[[ SELECTED EXTRACT open ]]

Not surprisingly amidst this backdrop, professional boxing has slowly been allowed to fade from view. The last hurrah was provided by local boy Johnny Melfah. A better than able practitioner who fought some of the biggest names on the domestic middleweight and super-middleweight scene in the late 80s and early 90s.
Melfah may have had a record that included as many losses as it did wins but this unfairly masks the truth that many of those reverses were recorded against men of the global stature of Chris Eubank, Sam Storey, Nicky Piper, Steve Collins (twice) and Herol Graham. Melfah’s unsuccessful challenge for Graham’s British middleweight title at London’s York Hall, proving to be the high watermark of the Gloucester man’s career.
But tellingly, in a 26-fight career, Melfah appeared only once in his home city. A stark reminder of just how distant the lure of the professional fight game has been in these parts. Following his retirement more than 25 years ago the pro boxing banner has largely been placed into suspended animation.
Intermittently, its colours have been gathered and held proudly aloft by honest blood and guts journeyman like Andy Harris, but the decades had come and gone since Gloucester had anyone even threatening to dine at domestic boxing’s top table.
The imposing presence of Jon Pitman has his own story. Gloucester through and through, there was once a time when he sought to make his own mark on the flimsy pages of his home city’s professional boxing annals. A junior ABA finalist he was all set to pursue a career in the paid ranks before a serious motorcycle accident curtailed his chances.
“After the accident, it all caught up with me,” recollects the owner of Gloucester’s Fight Factory gym. “I’d trained from age 11 to 20 flat out. I didn’t ever smoke or drink or do anything wrong, but equally, I didn’t maintain my body properly either. I was really ignorant about how to look after myself. It was always balls-to-the-wall training, no proper warm-ups or stretching. I’d just walk in and start punching. I’d pick up injuries and just plough through them.
“But after the accident, it all caught up with me. I think I’d just burnt myself out. I should have had a year out of the sport to get myself right.”
But instead, Pitman, with his dream of a professional boxing career fading from view, went “completely off the rails”. Where he had previously been wholly dedicated to training, he now filled the gap with the pernicious allure of booze and drugs.
“I started working the doors and just got sucked into a life of doing all of the wrong things,” he admits.
Pitman is remarkably candid about these times. The lost years where he watched his life gradually spiral out of control and not only couldn’t bear to look at himself in the mirror but also couldn’t even face watching boxing on television. “What they don’t tell you about drugs is that before it gets bad, you’re gonna feel amazing,” he says with the resigned smile of a man who has now overcome his demons.

[[ SELECTED EXTRACT closed ]]

According to the text on professional boxing in Gloucester, what kind of accident curtailed Jon Pitman's chances of a career in the paid ranks?

[[ DATASET SECTION open ]]

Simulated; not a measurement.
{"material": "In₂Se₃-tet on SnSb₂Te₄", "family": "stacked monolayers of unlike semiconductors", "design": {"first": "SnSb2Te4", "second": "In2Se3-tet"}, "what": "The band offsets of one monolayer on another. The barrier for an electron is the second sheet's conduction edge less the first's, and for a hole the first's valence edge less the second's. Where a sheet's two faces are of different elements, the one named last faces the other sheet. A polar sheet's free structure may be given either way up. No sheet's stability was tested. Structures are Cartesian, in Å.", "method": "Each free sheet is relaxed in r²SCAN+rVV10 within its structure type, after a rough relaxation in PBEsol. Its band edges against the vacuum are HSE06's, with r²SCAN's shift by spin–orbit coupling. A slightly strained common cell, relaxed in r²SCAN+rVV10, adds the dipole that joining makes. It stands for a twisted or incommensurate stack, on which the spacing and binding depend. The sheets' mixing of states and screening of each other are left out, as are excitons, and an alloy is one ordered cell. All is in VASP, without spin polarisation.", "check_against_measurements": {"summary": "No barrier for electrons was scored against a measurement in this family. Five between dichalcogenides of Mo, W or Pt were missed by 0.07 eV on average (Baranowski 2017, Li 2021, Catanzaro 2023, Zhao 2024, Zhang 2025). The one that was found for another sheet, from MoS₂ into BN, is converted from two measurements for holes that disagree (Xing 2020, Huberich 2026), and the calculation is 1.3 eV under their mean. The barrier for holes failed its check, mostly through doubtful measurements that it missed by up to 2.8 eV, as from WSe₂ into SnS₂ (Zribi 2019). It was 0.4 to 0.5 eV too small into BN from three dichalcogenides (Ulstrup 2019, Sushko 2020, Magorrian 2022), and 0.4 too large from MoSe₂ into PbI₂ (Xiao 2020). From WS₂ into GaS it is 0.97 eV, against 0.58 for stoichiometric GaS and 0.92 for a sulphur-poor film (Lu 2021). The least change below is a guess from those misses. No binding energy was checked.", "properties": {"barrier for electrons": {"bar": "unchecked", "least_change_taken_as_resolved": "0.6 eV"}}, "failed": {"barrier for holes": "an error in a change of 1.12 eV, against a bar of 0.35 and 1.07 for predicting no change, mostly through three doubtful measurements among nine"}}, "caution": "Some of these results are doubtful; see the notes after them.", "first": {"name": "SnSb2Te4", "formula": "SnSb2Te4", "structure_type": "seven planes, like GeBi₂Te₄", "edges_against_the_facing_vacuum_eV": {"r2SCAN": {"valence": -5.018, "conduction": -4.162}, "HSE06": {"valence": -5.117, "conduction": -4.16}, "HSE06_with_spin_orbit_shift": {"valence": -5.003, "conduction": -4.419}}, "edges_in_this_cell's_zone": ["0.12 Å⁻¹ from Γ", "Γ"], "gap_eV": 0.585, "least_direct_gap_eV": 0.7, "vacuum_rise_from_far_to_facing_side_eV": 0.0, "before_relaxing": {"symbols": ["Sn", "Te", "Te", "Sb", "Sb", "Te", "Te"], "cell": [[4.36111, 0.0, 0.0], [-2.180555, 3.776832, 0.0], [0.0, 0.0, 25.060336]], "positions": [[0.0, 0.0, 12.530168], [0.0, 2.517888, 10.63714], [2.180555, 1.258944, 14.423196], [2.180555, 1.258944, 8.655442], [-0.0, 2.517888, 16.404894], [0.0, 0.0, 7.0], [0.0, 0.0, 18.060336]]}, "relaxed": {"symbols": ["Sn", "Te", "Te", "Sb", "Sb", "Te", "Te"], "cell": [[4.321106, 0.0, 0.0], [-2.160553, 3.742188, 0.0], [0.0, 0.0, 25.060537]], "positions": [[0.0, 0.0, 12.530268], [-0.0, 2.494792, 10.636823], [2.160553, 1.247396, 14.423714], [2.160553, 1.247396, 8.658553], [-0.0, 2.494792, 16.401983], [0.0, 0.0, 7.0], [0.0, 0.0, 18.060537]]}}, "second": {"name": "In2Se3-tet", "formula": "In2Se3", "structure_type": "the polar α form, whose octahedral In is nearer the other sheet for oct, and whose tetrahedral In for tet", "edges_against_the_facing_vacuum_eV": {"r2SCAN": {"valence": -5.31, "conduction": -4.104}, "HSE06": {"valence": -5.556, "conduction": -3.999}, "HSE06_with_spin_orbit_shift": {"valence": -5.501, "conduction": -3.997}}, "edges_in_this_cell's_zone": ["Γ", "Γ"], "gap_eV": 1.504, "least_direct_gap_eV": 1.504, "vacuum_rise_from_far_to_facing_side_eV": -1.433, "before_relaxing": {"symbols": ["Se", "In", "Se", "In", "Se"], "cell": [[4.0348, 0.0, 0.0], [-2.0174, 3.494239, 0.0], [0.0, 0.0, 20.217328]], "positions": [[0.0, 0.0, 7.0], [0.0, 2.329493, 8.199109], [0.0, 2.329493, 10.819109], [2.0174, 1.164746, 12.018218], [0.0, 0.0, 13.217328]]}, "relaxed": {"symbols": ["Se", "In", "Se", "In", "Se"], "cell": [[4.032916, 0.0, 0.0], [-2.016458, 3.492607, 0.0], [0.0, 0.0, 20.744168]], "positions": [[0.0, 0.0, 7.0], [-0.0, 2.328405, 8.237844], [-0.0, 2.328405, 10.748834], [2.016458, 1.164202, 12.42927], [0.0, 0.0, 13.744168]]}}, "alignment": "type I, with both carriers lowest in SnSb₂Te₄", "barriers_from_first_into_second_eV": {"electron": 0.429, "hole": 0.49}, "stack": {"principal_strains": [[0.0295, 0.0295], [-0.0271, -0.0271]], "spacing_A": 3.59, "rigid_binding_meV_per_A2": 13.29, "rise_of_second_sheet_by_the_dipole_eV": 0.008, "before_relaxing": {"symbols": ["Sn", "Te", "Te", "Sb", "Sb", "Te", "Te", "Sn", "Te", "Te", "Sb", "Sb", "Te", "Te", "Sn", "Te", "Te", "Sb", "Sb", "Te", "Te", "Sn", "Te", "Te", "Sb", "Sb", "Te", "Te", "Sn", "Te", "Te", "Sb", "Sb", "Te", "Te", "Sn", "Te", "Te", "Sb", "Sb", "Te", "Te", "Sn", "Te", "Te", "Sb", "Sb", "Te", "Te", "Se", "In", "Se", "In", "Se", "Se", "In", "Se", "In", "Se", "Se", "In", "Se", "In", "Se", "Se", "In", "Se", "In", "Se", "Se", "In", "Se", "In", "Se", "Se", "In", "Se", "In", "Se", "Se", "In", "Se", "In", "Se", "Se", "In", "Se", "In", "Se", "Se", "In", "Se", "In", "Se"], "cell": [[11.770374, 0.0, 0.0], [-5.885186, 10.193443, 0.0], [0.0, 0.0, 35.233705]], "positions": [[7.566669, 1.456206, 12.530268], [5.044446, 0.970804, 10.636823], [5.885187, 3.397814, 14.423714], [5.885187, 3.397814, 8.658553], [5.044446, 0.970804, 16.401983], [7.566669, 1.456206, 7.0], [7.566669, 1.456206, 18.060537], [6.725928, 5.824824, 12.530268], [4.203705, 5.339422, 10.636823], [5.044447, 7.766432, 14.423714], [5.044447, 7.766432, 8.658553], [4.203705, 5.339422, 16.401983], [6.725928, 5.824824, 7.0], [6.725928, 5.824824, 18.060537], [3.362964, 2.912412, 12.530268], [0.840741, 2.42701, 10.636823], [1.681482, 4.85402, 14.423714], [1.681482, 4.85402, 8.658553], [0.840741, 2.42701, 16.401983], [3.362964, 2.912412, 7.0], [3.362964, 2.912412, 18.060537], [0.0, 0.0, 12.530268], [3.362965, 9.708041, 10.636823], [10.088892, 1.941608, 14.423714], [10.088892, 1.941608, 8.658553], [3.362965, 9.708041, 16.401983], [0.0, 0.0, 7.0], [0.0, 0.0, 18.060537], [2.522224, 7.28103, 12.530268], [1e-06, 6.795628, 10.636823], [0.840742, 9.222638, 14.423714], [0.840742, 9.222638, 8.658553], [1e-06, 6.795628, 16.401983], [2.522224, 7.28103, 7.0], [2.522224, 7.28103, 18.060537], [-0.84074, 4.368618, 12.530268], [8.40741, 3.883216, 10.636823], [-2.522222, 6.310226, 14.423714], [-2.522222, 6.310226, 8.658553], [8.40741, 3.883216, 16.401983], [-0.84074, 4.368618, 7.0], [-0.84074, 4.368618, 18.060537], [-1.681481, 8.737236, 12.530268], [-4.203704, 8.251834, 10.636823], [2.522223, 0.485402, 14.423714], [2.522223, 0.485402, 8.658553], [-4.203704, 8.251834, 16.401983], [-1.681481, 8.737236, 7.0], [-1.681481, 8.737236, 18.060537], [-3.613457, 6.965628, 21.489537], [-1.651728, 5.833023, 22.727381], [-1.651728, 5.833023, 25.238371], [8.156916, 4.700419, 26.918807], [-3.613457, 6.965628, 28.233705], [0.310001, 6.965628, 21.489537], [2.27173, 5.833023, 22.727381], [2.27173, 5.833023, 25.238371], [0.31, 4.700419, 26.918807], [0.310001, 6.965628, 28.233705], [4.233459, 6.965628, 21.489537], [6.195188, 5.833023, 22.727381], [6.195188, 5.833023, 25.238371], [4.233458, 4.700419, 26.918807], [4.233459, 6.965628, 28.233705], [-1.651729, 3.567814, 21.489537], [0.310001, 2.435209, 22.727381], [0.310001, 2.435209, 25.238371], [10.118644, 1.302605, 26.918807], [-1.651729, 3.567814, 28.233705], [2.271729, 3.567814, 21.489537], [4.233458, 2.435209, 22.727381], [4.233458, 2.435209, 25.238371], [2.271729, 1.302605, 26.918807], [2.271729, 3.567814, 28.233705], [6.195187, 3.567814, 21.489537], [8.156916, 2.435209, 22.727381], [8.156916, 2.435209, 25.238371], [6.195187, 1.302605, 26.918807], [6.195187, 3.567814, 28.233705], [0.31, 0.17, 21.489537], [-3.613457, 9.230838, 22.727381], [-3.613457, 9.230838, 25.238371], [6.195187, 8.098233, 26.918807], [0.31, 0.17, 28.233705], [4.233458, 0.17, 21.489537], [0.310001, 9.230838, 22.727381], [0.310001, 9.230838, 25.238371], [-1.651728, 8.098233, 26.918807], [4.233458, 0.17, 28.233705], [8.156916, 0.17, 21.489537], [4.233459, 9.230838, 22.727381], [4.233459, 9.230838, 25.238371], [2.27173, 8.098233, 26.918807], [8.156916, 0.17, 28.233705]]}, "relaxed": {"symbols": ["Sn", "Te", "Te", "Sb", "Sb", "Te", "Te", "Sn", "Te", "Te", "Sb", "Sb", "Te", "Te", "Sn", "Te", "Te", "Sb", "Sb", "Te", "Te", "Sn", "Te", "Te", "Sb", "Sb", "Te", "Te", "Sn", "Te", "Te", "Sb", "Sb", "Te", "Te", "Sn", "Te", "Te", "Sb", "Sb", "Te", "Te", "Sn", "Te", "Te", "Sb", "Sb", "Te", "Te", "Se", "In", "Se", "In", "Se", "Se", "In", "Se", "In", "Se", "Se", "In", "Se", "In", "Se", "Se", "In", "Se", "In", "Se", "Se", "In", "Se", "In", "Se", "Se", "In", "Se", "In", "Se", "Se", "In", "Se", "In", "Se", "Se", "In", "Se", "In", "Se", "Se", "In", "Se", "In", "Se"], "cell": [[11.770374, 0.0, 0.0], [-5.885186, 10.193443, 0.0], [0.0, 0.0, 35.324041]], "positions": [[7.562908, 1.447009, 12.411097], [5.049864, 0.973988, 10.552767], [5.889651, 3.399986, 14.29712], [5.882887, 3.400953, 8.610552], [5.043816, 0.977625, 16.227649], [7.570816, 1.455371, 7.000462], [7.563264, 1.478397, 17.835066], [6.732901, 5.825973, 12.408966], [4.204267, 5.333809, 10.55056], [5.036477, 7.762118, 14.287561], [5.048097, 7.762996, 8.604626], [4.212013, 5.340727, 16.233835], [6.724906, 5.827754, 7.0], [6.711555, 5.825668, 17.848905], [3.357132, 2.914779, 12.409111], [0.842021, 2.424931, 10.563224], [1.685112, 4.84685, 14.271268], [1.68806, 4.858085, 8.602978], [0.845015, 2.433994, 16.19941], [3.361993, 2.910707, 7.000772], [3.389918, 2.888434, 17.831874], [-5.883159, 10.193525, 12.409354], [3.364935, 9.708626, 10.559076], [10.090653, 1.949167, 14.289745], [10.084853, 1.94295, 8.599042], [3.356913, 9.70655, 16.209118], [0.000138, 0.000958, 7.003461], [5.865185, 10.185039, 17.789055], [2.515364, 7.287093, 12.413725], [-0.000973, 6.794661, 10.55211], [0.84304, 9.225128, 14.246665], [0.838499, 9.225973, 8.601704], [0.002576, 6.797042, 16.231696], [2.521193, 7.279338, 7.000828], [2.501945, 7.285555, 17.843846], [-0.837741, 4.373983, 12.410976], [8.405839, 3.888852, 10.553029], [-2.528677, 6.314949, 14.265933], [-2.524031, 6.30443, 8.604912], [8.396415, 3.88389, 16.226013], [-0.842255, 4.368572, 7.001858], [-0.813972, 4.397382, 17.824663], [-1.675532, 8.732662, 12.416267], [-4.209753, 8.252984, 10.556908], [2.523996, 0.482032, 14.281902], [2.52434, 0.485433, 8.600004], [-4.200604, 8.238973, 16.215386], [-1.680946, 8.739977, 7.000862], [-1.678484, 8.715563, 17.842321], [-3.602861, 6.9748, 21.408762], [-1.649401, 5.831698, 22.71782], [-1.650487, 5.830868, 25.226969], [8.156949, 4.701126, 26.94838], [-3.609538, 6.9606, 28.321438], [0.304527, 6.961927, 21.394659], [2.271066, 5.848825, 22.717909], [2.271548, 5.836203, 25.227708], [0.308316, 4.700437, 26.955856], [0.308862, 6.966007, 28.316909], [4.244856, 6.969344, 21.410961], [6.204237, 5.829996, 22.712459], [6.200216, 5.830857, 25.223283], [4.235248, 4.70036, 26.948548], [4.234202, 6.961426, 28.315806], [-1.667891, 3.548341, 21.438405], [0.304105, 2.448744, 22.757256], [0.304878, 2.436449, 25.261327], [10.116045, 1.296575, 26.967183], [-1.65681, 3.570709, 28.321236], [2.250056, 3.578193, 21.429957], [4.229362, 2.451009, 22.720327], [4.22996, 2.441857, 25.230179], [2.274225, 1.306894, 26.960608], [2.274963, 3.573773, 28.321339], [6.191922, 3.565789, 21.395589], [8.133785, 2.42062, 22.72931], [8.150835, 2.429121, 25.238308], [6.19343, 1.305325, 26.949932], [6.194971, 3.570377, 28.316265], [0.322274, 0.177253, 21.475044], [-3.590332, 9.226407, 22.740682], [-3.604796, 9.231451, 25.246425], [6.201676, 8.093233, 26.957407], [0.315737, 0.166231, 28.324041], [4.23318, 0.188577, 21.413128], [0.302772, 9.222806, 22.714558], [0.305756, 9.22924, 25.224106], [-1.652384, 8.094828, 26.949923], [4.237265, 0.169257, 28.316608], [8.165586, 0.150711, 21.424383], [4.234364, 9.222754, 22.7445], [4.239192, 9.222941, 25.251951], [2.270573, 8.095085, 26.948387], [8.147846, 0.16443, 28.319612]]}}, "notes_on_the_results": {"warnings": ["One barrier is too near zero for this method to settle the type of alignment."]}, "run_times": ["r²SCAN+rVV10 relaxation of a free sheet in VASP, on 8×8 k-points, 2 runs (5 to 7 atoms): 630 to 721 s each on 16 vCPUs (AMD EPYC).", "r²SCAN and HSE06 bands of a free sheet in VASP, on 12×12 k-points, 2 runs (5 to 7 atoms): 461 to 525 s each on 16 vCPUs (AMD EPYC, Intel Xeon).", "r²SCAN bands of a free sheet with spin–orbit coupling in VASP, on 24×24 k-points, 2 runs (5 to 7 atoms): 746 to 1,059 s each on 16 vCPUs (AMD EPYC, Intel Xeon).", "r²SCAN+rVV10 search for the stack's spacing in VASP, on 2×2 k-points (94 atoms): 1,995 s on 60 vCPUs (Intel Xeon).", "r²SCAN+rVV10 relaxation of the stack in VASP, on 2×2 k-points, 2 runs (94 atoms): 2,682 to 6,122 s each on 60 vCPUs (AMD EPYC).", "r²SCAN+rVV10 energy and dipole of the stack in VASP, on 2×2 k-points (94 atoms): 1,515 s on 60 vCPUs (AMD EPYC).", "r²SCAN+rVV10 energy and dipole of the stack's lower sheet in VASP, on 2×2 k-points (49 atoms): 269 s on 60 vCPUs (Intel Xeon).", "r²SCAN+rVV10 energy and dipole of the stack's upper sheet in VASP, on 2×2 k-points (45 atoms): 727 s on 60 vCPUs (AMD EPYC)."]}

[[ DATASET SECTION closed ]]

### RESULT FOR THIS EXERCISE:
A serious motorcycle accident.